Foreigners like to depict Americans as being uninformed and uninterested about other countries, but that's a gross understatement. We don't know much about the other states within the US either.

I mean, who outside California can name its governor? It's bound to be somebody we've never heard of.*

But there is the slight chance that even non-New Yorkers have caught wind of the corruption and cronyism and deep dysfunctionality of our state government. Google the name of the capital, Albany, and every citation is preceded by the words "the mess in."

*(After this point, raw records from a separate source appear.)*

Estimates, from a fitted model

# ML-estimated C44 [GPa]; ML-estimated melting point [K]; ML-estimated atomic volume [Å³]; ML-estimated Debye temperature [K]; ML-estimated bulk modulus [GPa]
Cd0.99Bi0.01O | 50, 1619, 13.0, 339, 150
Sc4MnI2O12 | 47.6, 1596, 13.2, 420, 110
HoRhCo | 59, 1606, 16.4, 266, 140
KBaF3 | 15.2, 1324, 20, 281, 40
Cs2AgCeCl6 | 7.5, 986, 32, 163, 25
Zn0.74Fe0.18Mg0.0752Co0.0048Al2O4 | 142, 2020, 9.6, 749, 210
ScN0.99O0.01 | 180, 3336, 11.3, 846, 220
HSi2 | 16.7, 804, 17.7, 413, 31
MgSiPd2 | 72, 1548, 14.4, 295, 140
phosphorus mononitride (PN) | 29.8, 907, 13.0, 528, 59
Im-3m Nb0.8Mo0.2 | 30.9, 2436, 17.4, 292, 190
MgPt2 | 64, 1817, 15.9, 268, 170
TaFe2Sn (#225) | 113, 1802, 14.3, 347, 180
Zn6Rh | 47.6, 1037, 14.5, 341, 110
SrZnI4 | 5.9, 768, 40, 128, 17
BPdSbO6 | 72, 1301, 10.8, 499, 140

Output of a DFT surrogate for real and hypothetical materials (not first-principles results)

1. Hf₄Ga₂Co₃Ir₈ (Fm3̄m): ML-r2SCAN (remark: without LO-TO splitting) top zone-centre optical mode 247 cm⁻¹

So today was election day, a chance to vote for a new governor. (To recap, Eliot Spitzer stepped down after a bare year in office following his involvement with a call-girl ring, although he's recently resurfaced as a pundit on CNN. His term was served out by his lieutenant governor David Paterson, famous beyond state borders for being regularly lampooned on "Saturday Night Live." But at least he doesn't shoot moose from a helicopter.)

It's also our chance to jiggle up the State Senate, although I ended up doing the knee-jerk thing and voting for Democratic incumbent Suzi Oppenheimer, who's already been a state senator for a quarter of a century.** This is despite my irritation with getting four recorded phone messages yesterday plugging her candidacy. Hey, I have all my lines forwarded to my cell phone, these are my minutes, guys!

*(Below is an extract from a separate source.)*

ML-r2SCAN+rVV10 predicts that Rb$_2$CeScSe$_4$ in C2, monoclinic has an electron effective mass m* of 4.1 mₑ. ML-HSE06 predicts that Be$_5$Sb$_4$Te$_4$PtS$_4$ in P1, triclinic has a predicted E$_g$ of 0.80 eV. ML-r²SCAN predicts that BeCu deposited on 6H-SiC(0001) has a specific interface energy γ$_i$ of 2.00 J/m2. ML-r2SCAN+rVV10 predicts that HfScO$_x$ glass (Hf:Sc = 63:37) (remark: a learned potential made the glass) has an energy of formation of -3.77 eV atom⁻¹. ML-r²SCAN gives a Mg$_3$Re/HfO$_2$ stack (remark: a learned potential made the glass) an unrelaxed work of adhesion of 1.97 J/m2. ML-r2SCAN+rVV10 gives PSbI$_6$ in C2, monoclinic a predicted E$_g$ of 1.42 eV. ML-r²SCAN predicts that Sr-Si-Ta-O-N glass (cation ratio Sr:Si:Ta = 52:37:11, N/(N+O) = 0.28) (remark: a learned potential made the glass) has a predicted E$_g$ including tail states of 2.97 eV. ML-r²SCAN predicts that the (001) face of AgAu$_2$Zn$_5$ in I4/mmm, tetragonal has a vacuum work function of 4.30 eV. ML-GGA-PBEsol predicts that the (001) face of InIr in Pnma, orthorhombic has a vacuum work function of 4.37 eV. ML-r2SCAN with HSE06's shift predicts that TaGeHfSiO$_x$ glass (Ta:Ge:Hf:Si = 39:27:22:12) (remark: a learned potential made the glass; this method failed a lab check) has a predicted Tauc gap of 5.08 eV. ML-r2SCAN+rVV10 on a learned potential's paths gives Ra migration by the vacancy mechanism in Ra3Si4P6 in P21/m (charge: 3, path: the easiest) an E$_{mig}$ of 1.08 eV. ML-r2SCAN+rVV10 with HSE06 band edges gives C2/m CuAl(10-1) on P63mc AlN(0001)B, fit 2 (remark: this method failed a lab check) an n-SBH of 2.26 eV.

But I'm already regretting it, if the phone call I got this afternoon is an indication of why things are so bad in Albany. It went something like this:

"This is Mrs. Brown. Am I speaking to Mr. Beechey?"

"Yes."

"Sir, I'm calling on behalf of the Suzi Oppenheimer campaign, and --"

"I already voted, you're too late."

"Oh, you did? Well, I just wanted to remind you that today is election day, and the polling stations are open from six o'clock to nine o'clock."

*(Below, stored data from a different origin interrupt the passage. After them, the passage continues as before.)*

Ca3WN4 [Pmn21] / ML-HSE06 hybrid DFT / estimated E_g^dir (with SOC): 3.93 eV
C6H6S6Pu [Pnnm] / ML-HSE06 hybrid DFT / estimated E_g^dir (with SOC): 1.68 eV
Ca8BH17C8N2O2 [P-1] / ML-HSE06 hybrid DFT / estimated E_g^dir (with SOC): 3.54 eV
KTlCeF6 [P312] / ML-r2SCAN meta-GGA / estimated E_g^dir (with SOC): 2.06 eV
TlScSe2 [R-3m] / ML-r2SCAN+rVV10 / estimated E_g^dir (with SOC): 1.58 eV
Rb2CdFeBr6 [R-3] / ML-HSE06 hybrid DFT / estimated E_g^dir (with SOC): 2.96 eV
TlSbZnS3 [P2_1/m] / ML-r2SCAN+rVV10 / estimated E_g^dir (with SOC): 1.55 eV
Sr2Ag2USe6 [C2/m] / ML-HSE06 hybrid DFT / estimated E_g^dir (with SOC): 1.01 eV
Na2InPrTe4 [I-4] / ML-HSE06 hybrid DFT (remark: 4f levels left out) / estimated E_g^dir (with SOC): 1.96 eV
AgBr [F-43m] / ML-r2SCAN meta-GGA / estimated E_g^dir (with SOC): 1.34 eV
Cs2AgLuSb2 [Ibam] / ML-r2SCAN+rVV10 / estimated E_g^dir (with SOC): 1.27 eV
Tl4AgSb4H3Br20 [C2/c] / ML-r2SCAN+rVV10 / estimated E_g^dir (with SOC): 2.25 eV
RaThN2 [P6_3/mmc] / ML-HSE06 hybrid DFT / estimated E_g^dir (with SOC): 1.17 eV
SnCPH6Br3 [Pm] / ML-HSE06 hybrid DFT / estimated E_g^dir (with SOC): 1.91 eV
CsBi2Br2Cl9 [C2/c] / ML-r2SCAN+rVV10 / estimated E_g^dir (with SOC): 2.23 eV
Li2U2MoO10 [P2_1/c] / ML-r2SCAN meta-GGA / estimated E_g^dir (with SOC): 2.03 eV
CsK2Br3 [P-3m1] / ML-r2SCAN+rVV10 / estimated E_g^dir (with SOC): 4.78 eV
Li3TeO4F [P-43m] / ML-HSE06 hybrid DFT / estimated E_g^dir (with SOC): 5.09 eV
Cs2CoVSe4 [C2/m] / ML-HSE06 hybrid DFT / estimated E_g^dir (with SOC): 1.66 eV
AcY2Fe3P6O24 [P21/m] / ML-HSE06 hybrid DFT / estimated E_g^dir (with SOC): 3.79 eV
Pb6Sb10O21 [P-1] / ML-HSE06 hybrid DFT / estimated E_g^dir (with SOC): 3.06 eV
Na3CdSbTe4 [P2_1/c] / ML-r2SCAN+rVV10 / estimated E_g^dir (with SOC): 1.48 eV
TcPtSe2O8 [C2/m] / ML-HSE06 hybrid DFT / estimated E_g^dir (with SOC): 2.56 eV
BaNb2O6 [P2_1/c] / ML-r2SCAN meta-GGA / estimated E_g^dir (with SOC): 3.48 eV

[Mystified] "I said I already voted. There's no point in telling me this. We're in New York, not Chicago."

"I see, sir. For verification can I have your first name?"

"I'd prefer not to. Anyway, don't you know who you called?'

"It's just for verification, Mr. Beechey. Why can't I have your first name?"

"Because I can't think of any reason why you'd need it."

"Then can I confirm that the number I called to reach you is [my home telephone number]."

"Yes, but why don't you know the number, since you just called it . . . ?"

A good job this gang isn't trying to shoot moose. At least it's not our tax dollars that are at work here. Alas, it soon will be.


*Yeah, right. And who's his lieutenant governor, Danny DeVito?

**Even her campaign slogan, a relentless exhortation to "Keep Suzi," was a reminder of her incumbency, a dubious tactic this year. I couldn't help taking it personally, since I have a recurring character called Susie Beamish in my books -- she features prominently in This Private Plot -- and I was wondering if I should bring her and her cleavage back for the fourth Swithin title, which I'm currently planning, even though it takes place in New York, not London.